# Page improvement: data-first playbook (GSC, GA4, SISTRIX, research)

**Last Updated:** 2026-04-04

**Purpose:** Standard workflow for **improving an existing public URL** (tools, blog, templates, downloads, comparison, product, industry, static Tier A, etc.): always ground outlines, copy, meta, and FAQs in **performance data** plus **competitive/SERP research**. Distinct from shipping a **new** URL (no history in GSC/GA).

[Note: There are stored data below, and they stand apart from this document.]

Relaxed structures from a DFT study of these cases:
- tricarbonyl(trimethylenemethane)ruthenium adsorbed on a full inhibitor layer of (dimethylamino)dimethyl(octyl)silane (bound by SiMe2(nOct)(NMe2) + H* → SiC10H23* + C2H7N; 0.7 per nm²) on methylated amorphous SiO2 (a model of SiOCH), with 2.8 Si-CH3 and 1.4 OH per nm²
- the reaction Ru(tmm)(CO)3 → Ru(tmm)(CO)2* + CO (Ru(tmm)(CO)3 = tricarbonyl(trimethylenemethane)ruthenium) at a full inhibitor layer of (dimethylamino)dimethyl(octyl)silane (bound by SiMe2(nOct)(NMe2) + H* → SiC10H23* + C2H7N; 0.7 per nm²) on methylated amorphous SiO2 (a model of SiOCH), with 2.8 Si-CH3 and 1.4 OH per nm²
- the reaction O-H* + Ru(tmm)(CO)3 → O-Ru(CO)3(tmm·H)* (Ru(tmm)(CO)3 = tricarbonyl(trimethylenemethane)ruthenium) at a full inhibitor layer of (dimethylamino)dimethyl(octyl)silane (bound by SiMe2(nOct)(NMe2) + H* → SiC10H23* + C2H7N; 0.7 per nm²) on methylated amorphous SiO2 (a model of SiOCH), with 2.8 Si-CH3 and 1.4 OH per nm²

They can include metastable forms and reference structures, such as a clean host or a free molecule. Learned potentials proposed many of the starting structures, and made any amorphous part.

A slab (C21H48O59RuSi30), relaxed in r2SCAN+rVV10 with the first 34 atoms held:
159
Lattice="12.0481 0 0 -0.1842 12.0409 0 0 0 30" pbc="T T F"
H 6.495 8.504 6
H 1.397 2.37 6.221
H 5.891 4.253 6.189
H 11.44 11.547 6.236
O 0.269 11.591 6.618
O 0.771 2.226 6.933
O 8.161 3.645 7.092
H 10.633 4.226 7.212
Si 6.606 3.958 7.436
Si 6.571 8.685 7.449
Si 0.771 0.764 7.654
O 7.192 10.182 7.744
H 2.94 4.14 7.884
Si 9.444 3.98 8.027
O 5.941 2.668 8.148
O 7.549 7.546 8.092
O 5.076 8.57 8.086
O 2.237 0.405 8.21
O 6.488 5.182 8.481
O 9.145 0.083 8.704
O 11.695 0.874 8.784
O 9.067 5.368 8.81
O 3.884 10.753 8.875
O 9.703 2.679 8.951
Si 7.654 6.183 8.968
Si 7.948 10.878 9.001
Si 3.326 0.06 9.346
Si 10.2 1.178 9.301
Si 4.285 9.267 9.312
O 8.806 9.659 9.647
O 2.968 8.441 9.835
O 6.863 11.426 10.101
O 5.329 9.28 10.562
O 2.308 11.819 10.685
Si 3.02 4.298 9.329
O 3.033 5.894 9.457
O 4.475 1.161 9.662
Si 5.368 2.512 9.669
O 4.384 3.74 9.992
O 1.802 3.609 10.151
O 7.299 6.469 10.512
Si 2.855 7.02 10.571
O 6.54 2.624 10.807
O 10.321 1.085 10.904
Si 9.198 9.483 11.214
O 1.406 6.78 11.26
O 11.726 3.254 11.537
O 10.67 10.043 11.486
O 4.134 7.031 11.582
Si 1.297 3.316 11.664
O 9.018 7.967 11.718
Si 7.088 11.464 11.717
Si 10.468 2.327 11.933
O 9.04 3.15 11.881
Si 7.672 7.092 11.947
Si 4.968 8.4 11.917
Si 7.576 2.407 12.038
Si 2.004 0.297 12.132
O 7.932 0.842 12.064
O 8.166 10.344 12.1
O 1.973 1.932 12.21
O 0.31 11.845 12.329
O 6.407 7.963 12.519
O 1.674 4.577 12.644
Si 1.143 6.124 12.725
Si 11.426 10.623 12.789
O 5.861 11.266 12.751
O 3.977 9.248 12.866
O 7.997 5.95 13.015
O 11.675 6.148 13.306
O 0.268 9.369 13.282
O 2.732 11.615 13.26
O 10.768 1.821 13.424
O 7.057 2.751 13.536
H 9.209 3.875 13.737
O 1.915 7.175 13.711
O 10.405 11.254 13.897
Si 3.35 10.278 13.953
Si 1.125 8.478 14.328
Si 5.958 11.242 14.418
Si 10.324 0.714 14.518
O 9.149 4.265 14.62
Si 8.489 5.76 14.557
H 7.06 9.108 14.706
O 8.766 1.014 14.83
H 8.27 10.385 14.773
O 6.219 0.721 14.942
Si 7.368 1.862 14.907
Si 11.288 6.474 14.894
O 9.697 6.8 14.93
O 2.261 9.488 14.87
O 4.522 10.708 14.953
C 7.258 10.118 15.069
H 6.205 5.469 15.363
O 0.046 7.846 15.358
H 3.25 4.343 15.524
H 11.364 4.159 15.701
C 7.077 6.033 15.697
H 6.806 7.092 15.711
O 11.204 0.895 15.84
H 4.025 6.681 15.801
H 0.879 4.973 15.876
C 11.846 5.098 15.971
H 7.196 10.113 16.161

Ag 11.412 -5.648 -0.059
Ga 8.724 -2.822 0.091
Ga 8.718 2.916 0.07
Ag 5.633 0.093 0.183
S 7.306 -1.516 1.322
S 10.026 1.515 1.31
S 9.966 -4.212 1.419
Hg 8.691 -0.033 2.874

One interstitial F atom (Ag12FGa12Hg24S48, charge -1), relaxed in r2SCAN:
97
Lattice="-8.7608 -8.7608 -5.5644 8.7608 -8.7608 -5.5644 5.8405 -5.8405 11.1287" pbc="T T T"
Ag 0.007 -17.504 -11.1
Hg -0.058 -14.537 -8.438
S 1.343 -16.169 -7.084
S -1.341 -13 -6.846
S 4.51 -13.01 -6.789
Ag 2.876 -14.631 -5.733
Ga 0.007 -11.663 -5.552
Ga 5.867 -11.659 -5.527
Ag 2.953 -8.786 -5.516
Ga 0.294 -17.22 -5.308
S 4.512 -16.19 -4.307
S -4.498 -13.022 -4.292
S 1.321 -13.014 -4.301
S -1.366 -10.315 -4.308
S -4.46 -7.16 -4.318
S 1.333 -7.206 -4.303
S 7.143 -7.213 -4.286
F 1.436 -16.081 -4.234
S 7.218 -12.987 -4.248
S 4.536 -10.314 -4.242
Hg -5.787 -8.818 -2.858
Hg 2.917 -17.554 -2.754
Hg 5.79 -14.596 -2.828
Hg -2.894 -11.697 -2.779
Hg 2.911 -11.728 -2.831
Hg -0.004 -8.782 -2.766
Hg 2.915 -5.872 -2.804
Hg -0.031 -14.624 -2.734
Hg -2.936 -5.836 -2.741
Hg 8.681 -11.563 -2.648
Hg 5.951 -8.855 -2.636
S 7.405 -15.921 -1.286
S 4.28 -13.236 -1.253
S -4.24 -10.101 -1.276
S 1.589 -10.118 -1.285
S -1.555 -7.411 -1.26
S 4.253 -7.426 -1.292
S 1.577 -4.286 -1.286
S 4.283 -19.1 -1.221
S 1.592 -15.943 -1.193
S -1.574 -13.236 -1.223
S 7.533 -9.995 -1.087
Ag 5.885 -11.628 -0.051
Ag 5.799 -5.799 -0.057
Ag -0.001 -17.517 0.017
Ag 5.84 -17.47 -0.001
Ga 2.937 -14.596 0.021
Ga 8.768 -14.601 -0.007
Ag 0.046 -11.678 0.012
Ga -2.898 -8.758 0.02
Ga 2.915 -8.757 -0.011
Ag -0.02 -5.808 0.026
Ga 2.907 -2.933 -0.005
S 7.436 -19.048 1.245
S 4.284 -15.932 1.301
S 10.103 -15.948 1.28
S 7.404 -13.262 1.253
S 1.593 -13.245 1.296
S 10.161 -10.224 1.279
S -1.553 -10.127 1.272
S 4.252 -10.116 1.257
S 1.566 -7.412 1.257
S 7.291 -7.358 1.282
S 1.553 -1.609 1.26
Hg 2.905 -17.506 2.776
Hg 8.773 -17.53 2.814
Hg -0.009 -14.585 2.769
Hg 5.882 -14.598 2.796
Hg 11.647 -14.579 2.798
Hg -2.934 -11.659 2.798
Hg 2.923 -11.655 2.797
Hg 8.724 -11.662 2.765
Hg 5.835 -8.78 2.77
Hg -0.02 -8.733 2.782
Hg 2.918 -5.854 2.778
S 1.327 -16.173 4.291
S 7.207 -16.161 4.314
S -1.341 -13.015 4.303
S 4.504 -13.021 4.283
S 10.3 -13.021 4.302
S 1.348 -10.306 4.29
S 7.179 -10.328 4.31
S 4.489 -7.188 4.306
S 1.34 -4.508 4.271
Ag 2.917 -14.596 5.532
Ag 2.963 -2.967 5.514
Ga 0.011 -11.662 5.557
Ga 5.835 -11.685 5.571
Ga 11.669 -11.701 5.57
Ag 2.926 -8.759 5.587
Ga 5.834 -5.845 5.578
S 4.489 -10.344 6.848
S 10.33 -10.342 6.839
S 7.175 -7.194 6.85
S 4.497 -4.5 6.858
Hg 5.821 -8.766 8.369
S 4.265 -7.394 9.864

One interstitial P atom (Ag6Ga6Hg12PS24, charge -3), loosely relaxed in r2SCAN:
49
Lattice="2.9203 -8.7608 -5.5644 2.9203 8.7608 -5.5644 8.7608 -2.9203 5.5644" pbc="T T T"
S 7.068 -4.281 -7.038
S 4.742 -1.453 -6.887
S 7.256 1.36 -6.911
S 4.589 4.51 -6.851
S 10.582 -1.266 -6.845
Ag 8.742 -2.724 -5.878
Ga 5.694 -5.578 -5.745
Ga 5.915 0.052 -5.629
Ag 3.012 -2.369 -5.38
Ag 8.636 2.884 -5.406
Ga 11.686 0 -5.26
S 6.971 -6.877 -4.512
S 10.147 -4.359 -4.455
S 4.435 1.342 -4.447
S 4.814 7.468 -4.441
S 4.498 -4.276 -4.308
S 7.276 -1.262 -4.317
S 7.209 4.642 -4.267
S 10.18 1.279 -4.102
S 12.922 -1.501 -4.005
Hg 3.056 6.068 -3.508
Hg 5.569 3.171 -3.089
Hg 2.982 -5.827 -2.945
Hg 6.31 -3.174 -2.94
Hg 6.355 -8.553 -2.761
Hg 11.736 -3.491 -2.833
Hg 2.988 -0.059 -2.831
Hg 11.416 2.798 -2.476
Hg 8.69 -0.083 -2.423
Hg 8.975 -6.166 -2.251
S 7.326 1.802 -1.568
S 4.402 -1.662 -1.535
S 1.597 1.599 -1.355
S 10.176 -1.773 -1.338
S 7.502 -4.548 -1.229
S 10.069 4.324 -1.058
Ag 5.472 0.361 -0.461
S 10.454 -7.451 -0.191
Ag 11.557 0.04 -0.15
Ga 3.06 -2.845 -0.121
Ag 11.638 -11.504 0.008
Ga 8.787 -3.024 -0.049
S 7.049 -1.852 0.62
Ga 7.997 2.317 0.593
S 10.131 1.61 1.225
S 9.923 -4.217 1.475
P 6.779 0.815 1.888
Hg 6.617 -2.976 2.688
Hg 8.588 -0.132 3.1

One interstitial P atom (Ag6Ga6Hg12PS24, charge -1), loosely relaxed in r2SCAN:
49
Lattice="2.9203 -8.7608 -5.5644 2.9203 8.7608 -5.5644 8.7608 -2.9203 5.5644" pbc="T T T"
Hg 8.656 -0.6 -8.735
Hg 5.693 -2.929 -8.455
S 4.503 4.485 -7.122
S 7.233 -4.368 -6.993
S 4.551 -1.309 -6.868
S 7.428 1.112 -6.892
S 10.351 -1.262 -5.832
Ga 5.742 5.741 -5.734
Ga 5.922 -5.679 -5.643
Ga 5.915 0.023 -5.598
Ag 3.023 -2.793 -5.505
Ag 8.595 -3.149 -5.306
Ga 11.907 0.207 -5.121
S 7.091 4.202 -4.672
S 4.165 7.073 -4.706
S 7.126 -7.083 -4.395
S 4.5 1.391 -4.422
S 4.588 -4.389 -4.297
S 10.333 -4.611 -4.164
S 7.176 -1.297 -4.214
S 13.309 -1.246 -4.084
S 10.489 1.627 -4.049
Hg 8.26 5.711 -3.105
Hg 11.765 -2.916 -2.944
Hg 8.824 0.123 -2.863
Hg 3.032 0.08 -2.792
Hg 5.849 2.872 -2.819
Hg 8.658 -6.08 -2.7
Hg 5.858 -2.853 -2.669
Hg 3.348 -5.881 -2.618
P 7.935 -9.59 -2.256
S 10.212 -1.533 -1.425
S 1.662 1.713 -1.356
S 7.524 -4.214 -1.301
S 7.404 1.595 -1.291
S 9.873 4.463 -1.28
S 4.248 -1.535 -1.208
S 10.217 -7.336 -1.086
Ag 6.093 -6.014 -0.21
Ag 11.704 0.112 -0.165
Ga 8.903 -2.822 -0.088
Ga 8.75 2.945 -0.004
Ag 5.864 0.059 0.109
S 7.494 -1.604 1.148
S 10.036 1.504 1.207
S 10.189 -4.159 1.267
Hg 8.566 -0.069 2.798
Hg 8.751 -5.396 2.977
Ag 8.643 -2.649 5.294

One interstitial P atom (Ag6Ga6Hg12PS24, charge +1), loosely relaxed in r2SCAN:
49
Lattice="2.9203 -8.7608 -5.5644 2.9203 8.7608 -5.5644 8.7608 -2.9203 5.5644" pbc="T T T"
Hg 5.962 -2.803 -8.733
Hg 8.781 0.627 -7.564
S 7.115 -4.391 -7.041
S 4.682 -1.326 -6.928
S 4.547 4.475 -6.687
S 10.738 -1.936 -6.603
S 6.934 1.686 -6.571
Ga 5.731 -5.676 -5.809
Ag 8.564 -2.88 -5.685
Ga 5.786 0.036 -5.485
Ag 3.076 8.662 -5.461
Ag 2.912 2.945 -5.447
Ag 3.207 -2.455 -5.32
Ga 11.729 -0.267 -5.332
S 6.962 -6.99 -4.493
S 4.484 -4.344 -4.406
S 10.533 -4.309 -4.378
S 7.206 -1.298 -4.291
S 10.356 1.211 -4.286
S 7.208 4.455 -4.272
S 13.27 -1.378 -4.176
S 4.404 1.301 -4.194
S 4.79 7.36 -4.166
Hg 8.566 -5.44 -3.543
Hg 2.951 -5.555 -2.868
Hg 11.794 2.664 -2.776
Hg 5.832 2.889 -2.766
Hg 5.894 -2.91 -2.73
Hg 2.802 -0.04 -2.722
Hg 8.682 0.028 -2.691
P 7.885 -9.22 -2.603
Hg 11.797 -2.853 -2.628
S 9.407 -7.927 -1.75
S 7.542 -4.353 -1.426
S 4.277 -1.582 -1.307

**Related:** [PAGE_IMPROVEMENT_ITERATION_CHECKLIST.md](PAGE_IMPROVEMENT_ITERATION_CHECKLIST.md) (step-by-step iteration + period compare + Firecrawl), [FAQ_WEBSITE_STANDARD.md](FAQ_WEBSITE_STANDARD.md) (GSC + PAA to FAQs), [KEYWORD_RESEARCH_GUIDE.md](../seo-strategy-2026/guides/KEYWORD_RESEARCH_GUIDE.md), [cursor-playbook.md](../ai/cursor-playbook.md). **Which script for which surface:** [SEO_DATA_COLLECTION_MATRIX.md](SEO_DATA_COLLECTION_MATRIX.md). **Blog body styling (formula-block, tables, notes):** [CONTENT_FORMAT_PATTERNS.md](blog/CONTENT_FORMAT_PATTERNS.md) § *Visual format decision guide*. **SISTRIX API:** [sistrix.com/api](https://www.sistrix.com/api/).

---

## 1. When this applies

Use this playbook when the task is **optimize**, **refresh**, **improve**, **skyscraper**, **SEO sprint**, or **traffic recovery** on a URL that already exists on `www.ordio.com`.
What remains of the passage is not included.